| HN Mirror

>> If a non-standard dataset is being used, I would expect there to be a discussion/analysis on what characteristics of that dataset made it unusable for this paper.

Unfortunately that just adds more work for the reviewer, which is a motive for many reviewers to scrap the paper so they don't have to do the extra work.

That sounds mean, so I will quote (yet again) Geoff Hinton on things that "make the brain hurt":

GH: One big challenge the community faces is that if you want to get a paper published in machine learning now it's got to have a table in it, with all these different data sets across the top, and all these different methods along the side, and your method has to look like the best one. If it doesn’t look like that, it’s hard to get published.
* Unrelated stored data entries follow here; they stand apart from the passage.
Relaxed structures from a DFT study of interstitial Cu at the Σ7 (321)[-111] symmetric tilt grain boundary in diamond-cubic Si

They can include metastable forms and reference structures, such as a clean host or a free molecule. Learned potentials proposed many of the starting structures, and made any amorphous part.

A periodic cell (CuSi252, net moment 1 μB), relaxed in r2SCAN:
253
Lattice="12.5729 -5.8805 0 3.1432 11.7609 0 0 0 30.6674" pbc="T T T"
Si 6.667 -1.764 0.159
Si 3.523 4.115 0.157
Si 12.956 4.115 0.156
Si 5.868 0.26 0.954
Si 2.726 6.139 0.952
Si 12.156 6.138 0.951
Si 3.548 0.433 1.09
Si 12.978 0.432 1.088
Si 9.835 6.317 1.092
Si 13.003 -3.335 1.225
Si 9.86 2.56 1.229
Si 6.716 8.432 1.232
Si 2.765 2.529 1.684
Si 12.196 2.529 1.68
Si 9.051 8.413 1.686
Si 9.783 -1.369 2.03
Si 6.64 4.511 2.038
Si 3.498 10.388 2.036
Si 12.115 -1.384 2.193
Si 8.971 4.508 2.208
Si 5.829 10.384 2.206
Si 12.248 -5.076 2.726
Si 9.103 0.812 2.712
Si 5.96 6.688 2.729
Si 6.779 0.826 2.985
Si 3.636 6.704 2.985
Si 13.066 6.705 2.981
Si 9.037 -2.962 3.601
Si 5.894 2.918 3.612
Si 2.753 8.797 3.61
Si 6.691 -2.928 3.807
Si 3.549 2.948 3.805
Si 12.981 2.948 3.796
Si 12.981 -0.895 4.347
Si 3.551 -0.884 4.365
Si 5.919 -0.821 4.437
Si 9.836 4.999 4.365
Si 2.777 5.054 4.433
Si 12.207 5.054 4.426
Si 0.43 1.22 4.987
Si 9.86 1.232 4.962
Si 6.714 7.103 4.99
Si 2.768 1.206 5.149
Si 12.2 1.194 5.12
Si 9.053 7.088 5.147
Si 12.214 -2.576 5.787
Si 9.854 -2.528 5.761
Si 6.712 3.349 5.778
Si 9.071 3.306 5.792
Si 3.57 9.228 5.776
Si 5.928 9.186 5.795
Si 9.065 -0.426 6.462
Si 5.921 5.44 6.502
Si 15.353 5.438 6.499
Si 6.708 -0.411 6.593
Si 3.565 5.461 6.59
Si 12.994 5.458 6.58
Si 9.058 -4.19 7.234
Si 3.563 1.641 7.319
Si 13.001 1.622 7.28
Si 5.918 1.697 7.267
Si 9.846 7.522 7.317
Si 2.784 7.57 7.261
Si 13 -2.154 7.972
Si 5.92 -2.117 8.011
Si 9.857 3.727 7.977
Si 12.212 3.729 7.971
Si 2.781 3.762 8.016
Si 6.714 9.609 7.979
Si 2.785 -0.065 8.745
Si 12.217 -0.061 8.72
Si 0.425 -0.05 8.71
Si 9.855 -0.025 8.653
Si 6.707 5.83 8.713
Si 9.064 5.814 8.741
Si 9.843 -3.77 9.393
Si 12.201 -3.836 9.404
Si 9.064 2.049 9.417
Si 6.706 2.12 9.437
Si 5.943 7.928 9.427
Si 3.585 7.995 9.43
Si 9.042 -1.673 10.128
Si 13 4.141 10.134
Si 6.697 -1.687 10.188
Si 3.563 4.196 10.196
Si 5.912 4.192 10.246
Si 2.777 10.059 10.228
Si 12.213 6.26 10.77
Si 3.584 0.353 10.924
Si 13.033 0.371 10.89
Si 5.942 0.456 10.894
Si 9.862 6.223 10.918
Si 2.816 6.342 10.894
Si 12.979 -3.428 11.576
Si 9.836 2.448 11.596
Si 2.772 2.457 11.573
Si 12.208 2.455 11.573
Si 6.73 8.323 11.604
Si 9.111 8.338 11.612
Si 12.152 -1.327 12.26
Si 9.829 -1.25 12.305
Si 9.013 4.526 12.347
Si 5.901 10.4 12.335
Si 6.682 4.605 12.484
Si 3.575 10.463 12.457
Si 13.03 6.693 12.893
Si 12.23 -5.063 13.109
Si 6.724 0.928 13.076
Si 3.583 6.803 13.088
Si 9.086 0.839 13.155
Si 5.957 6.736 13.183
Si 6.948 -2.992 13.709
Si 3.649 2.887 13.69
Si 13.127 2.883 13.681
Si 9.275 -2.994 13.752
Si 5.946 2.974 14.056
Si 2.84 8.859 14.051
Si 5.948 -0.95 14.188
Si 2.707 4.948 14.194
Si 12.183 4.947 14.165
Si 3.671 -1.654 14.448
Si 12.962 -1.629 14.417
Si 9.914 4.214 14.466
Si 12.902 -3.978 15.137
Si 9.855 1.898 15.174
Si 6.77 7.807 15.171
Cu 10.844 -2.527 15.402
Si 2.672 1.797 15.501
Si 12.163 1.795 15.499
Si 9.093 7.671 15.503
Si 3.52 -0.235 16.268
Si 12.9 -0.25 16.31
Si 9.84 5.629 16.295
Si 5.854 -0.397 16.421
Si 2.66 5.451 16.442
Si 12.161 5.509 16.411
Si 5.816 3.344 16.573
Si 2.691 9.228 16.567
Si 9.034 -2.419 16.896
Si 6.669 -2.482 17.042
Si 3.474 3.365 17.03
Si 12.928 3.398 17.018
Si 12.169 -4.491 17.413
Si 9.051 1.4 17.414
Si 5.915 7.268 17.368
Si 3.57 7.266 17.535
Si 9.845 -4.485 17.645
Si 6.716 1.401 17.56
Si 6.59 5.091 18.071
Si 3.452 10.964 18.078
Si 2.636 -0.808 18.319
Si 9.727 -0.704 18.316
Si 8.92 5.086 18.336
Si 12.054 -0.785 18.39
Si 12.938 -2.892 18.975
Si 9.801 2.999 18.974
Si 6.659 8.859 18.958
Si 12.153 2.964 19.149
Si 2.712 2.949 19.161
Si 9.01 8.844 19.158
Si 5.858 0.908 19.723
Si 2.734 6.793 19.717
Si 3.488 0.839 19.783
Si 12.941 0.867 19.804
Si 9.768 6.732 19.798
Si 12.136 6.76 19.78
Si 5.843 4.678 20.341
Si 15.272 4.676 20.348
Si 6.631 -1.179 20.526
Si 8.972 -1.164 20.5
Si 3.504 4.694 20.498
Si 12.933 4.676 20.532
Si 12.128 -3.332 21.145
Si 8.991 2.556 21.147
Si 5.853 8.433 21.133
Si 9.768 -3.287 21.186
Si 6.63 2.597 21.153
Si 3.495 8.477 21.154
Si 2.707 0.43 21.945
Si 0.349 0.455 21.863
Si 6.633 6.338 21.862
Si 12.144 0.442 21.962
Si 9.784 0.493 21.953
Si 8.989 6.317 21.957
Si 12.929 -1.674 22.623
Si 9.784 4.209 22.63
Si 6.637 10.084 22.627
Si 5.845 -1.62 22.69
Si 12.141 4.242 22.696
Si 2.712 4.256 22.671
Si 5.846 2.17 23.338
Si 2.707 8.047 23.34
Si 8.988 -3.716 23.361
Si 3.492 2.133 23.366
Si 12.928 2.128 23.392
Si 9.776 8.018 23.377
Si 6.633 0.086 24.111
Si 8.995 0.079 24.135
Si 5.85 5.94 24.074
Si 15.281 5.938 24.075
Si 3.49 5.959 24.1
Si 12.92 5.956 24.112
Si 12.143 -2.106 24.792
Si 9.784 -2.031 24.791
Si 6.64 3.847 24.778
Si 8.998 3.777 24.798
Si 3.497 9.725 24.779
Si 5.852 9.654 24.793
Si 2.714 1.695 25.545
Si 12.938 -4.179 25.594
Si 9.796 1.717 25.637
Si 12.145 1.691 25.566
Si 6.65 7.582 25.597
Si 8.999 7.579 25.553
Si 3.475 -0.444 26.248
Si 12.907 -0.45 26.255
Si 5.832 -0.34 26.281
Si 9.763 5.44 26.252
Si 2.692 5.535 26.275
Si 12.121 5.534 26.283
Si 6.639 -2.442 26.929
Si 3.497 3.434 26.925
Si 5.866 3.437 26.948
Si 12.928 3.434 26.934
Si 2.724 9.316 26.949
Si 9.009 -2.443 26.956
Si 9.83 -4.526 27.69
Si 6.686 1.358 27.692
Si 3.544 7.234 27.686
Si 12.156 -4.6 27.821
Si 9.01 1.289 27.849
Si 5.868 7.162 27.823
Si 2.684 -0.912 28.424
Si 12.114 -0.916 28.429
Si 8.971 4.972 28.427
Si 9.757 -0.842 28.521
Si 6.613 5.037 28.515
Si 3.471 10.917 28.514
Si 2.566 3.011 29.019
Si 11.994 3.01 29.024
Si 8.851 8.895 29.023
Si 12.857 -2.969 29.394
Si 9.713 2.925 29.407
Si 6.569 8.797 29.395
Si 3.51 0.957 29.517
Si 12.941 0.955 29.516
Si 9.797 6.84 29.519
Si 5.778 1.669 29.798
Si 2.638 7.546 29.794
Si 12.068 7.547 29.797
Si 8.975 -1.912 30.503
Si 5.832 3.971 30.504
Si 2.691 9.849 30.502

A periodic cell (CuSi252, net moment 1 μB), relaxed in r2SCAN:
253
Lattice="12.5729 -5.8805 0 3.1432 11.7609 0 0 0 30.6674" pbc="T T T"
Si 6.673 -1.765 0.161
Si 3.531 4.114 0.161
Si 12.96 4.116 0.163
Si 5.874 0.26 0.954
Si 2.731 6.138 0.954
Si 12.159 6.14 0.954
Si 3.553 0.431 1.09
Si 12.984 0.434 1.097
Si 9.838 6.313 1.091
Si 13.008 -3.324 1.234
Si 9.864 2.55 1.234
Si 6.721 8.425 1.226
Si 2.77 2.527 1.684
Si 12.2 2.53 1.69
Si 9.056 8.408 1.686
Si 9.788 -1.373 2.043
Si 6.645 4.505 2.039
Si 3.502 10.388 2.035
Si 12.12 -1.376 2.215
Si 8.976 4.502 2.208
Si 5.834 10.376 2.198
Si 12.249 -5.074 2.718
Si 9.108 0.805 2.733
Si 5.966 6.683 2.73
Si 6.783 0.82 2.989
Si 3.641 6.7 2.987
Si 13.068 6.701 2.988
Si 9.041 -2.968 3.616
Si 5.899 2.913 3.614
Si 2.755 8.794 3.607
Si 6.695 -2.938 3.808
Si 3.553 2.941 3.804
Si 12.981 2.945 3.812
Si 3.555 -0.901 4.354
Si 12.983 -0.891 4.375
Si 5.924 -0.831 4.437
Si 2.781 5.048 4.434
Si 9.839 4.99 4.368
Si 12.209 5.053 4.439
Si 0.431 1.219 4.971
Si 9.861 1.216 4.995
Si 6.72 7.094 4.992
Si 2.77 1.185 5.128
Si 12.2 1.2 5.154
Si 9.059 7.08 5.154
Si 12.216 -2.587 5.803
Si 9.857 -2.541 5.783
Si 6.713 3.34 5.781
Si 9.072 3.299 5.799
Si 3.572 9.223 5.77
Si 5.933 9.177 5.794
Si 9.068 -0.449 6.507
Si 5.926 5.432 6.507
Si 15.352 5.44 6.476
Si 6.71 -0.426 6.596
Si 3.567 5.448 6.59
Si 12.995 5.459 6.597
Si 2.776 7.562 7.247
Si 9.066 -4.193 7.274
Si 3.565 1.609 7.292
Si 12.993 1.629 7.325
Si 5.919 1.682 7.263
Si 9.853 7.513 7.326
Si 13.002 -2.172 7.992
Si 5.93 -2.126 8.022
Si 2.784 3.718 7.982
Si 9.854 3.719 7.984
Si 12.206 3.752 8.012
Si 6.719 9.596 7.98
Si 2.79 -0.079 8.738
Si 9.853 -0.061 8.718
Si 12.213 -0.084 8.747
Si 0.427 -0.044 8.672
Si 6.712 5.822 8.72
Si 9.074 5.807 8.753
Si 12.213 -3.853 9.441
Si 9.855 -3.773 9.446
Si 9.063 2.033 9.418
Si 6.709 2.105 9.432
Si 5.925 7.917 9.419
Si 3.566 7.975 9.411
Si 3.568 4.13 10.146
Si 2.741 10.065 10.143
Si 6.714 -1.693 10.201
Si 5.918 4.174 10.242
Si 12.971 4.174 10.195
Si 9.062 -1.699 10.252
Si 2.795 6.253 10.797
Si 3.602 0.341 10.914
Si 13.012 0.314 10.926
Si 5.959 0.449 10.905
Si 9.874 6.224 10.931
Si 12.232 6.323 10.901
Si 13.004 -3.473 11.624
Si 2.797 2.432 11.586
Si 9.831 2.43 11.591
Si 12.193 2.422 11.573
Si 6.712 8.319 11.589
Si 9.078 8.33 11.582
Si 9.036 4.514 12.341
Si 3.564 10.435 12.329
Si 5.89 10.403 12.313
Si 12.167 -1.386 12.362
Si 9.839 -1.283 12.486
Si 6.713 4.59 12.473
Si 3.634 6.658 12.925
Si 6.74 0.917 13.094
Si 13.002 6.794 13.089
Si 12.217 -5.084 13.2
Si 9.104 0.846 13.188
Si 5.976 6.716 13.155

I don't think that's encouraging people to think about radically new ideas.

Now if you send in a paper that has a radically new idea, there's no chance in hell it will get accepted, because it's going to get some junior reviewer who doesn't understand it. Or it’s going to get a senior reviewer who's trying to review too many papers and doesn't understand it first time round and assumes it must be nonsense. Anything that makes the brain hurt is not going to get accepted. And I think that's really bad.

https://www.wired.com/story/googles-ai-guru-computers-think-...
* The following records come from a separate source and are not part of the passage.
O -12.568 1.432 -6.199
O -7.877 1.455 -6.242
O -10.722 3.264 -6.244
O -15.324 -1.409 -6.057
Sb -13.918 0.001 -6.146
O -5.52 -3.759 -4.652
Mg -11.674 -2.336 -4.72
O -8.311 -0.854 -4.672
O -3.708 -0.838 -4.676
O -10.142 0.889 -4.691
Mg -11.655 -6.952 -4.632
Mg -7.053 -7.001 -4.576
O -13.116 -5.491 -4.598
O -8.457 -5.528 -4.622
O -14.956 -3.78 -4.626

Basically a new dataset is like a new idea: it makes the brain hurt, for the overburdened experienced researcher or inexperienced younger researcher alike. Testing a new approach on a new dataset? That makes brain go boom.

Which is a funny state of affairs. Not so long ago it used to be that one sure-fire way to make a significant contribution that would give your paper a leg up over the competition was to create a new dataset. I was advised as much at the start of my PhD (four ish years ago). Seems like this has already changed.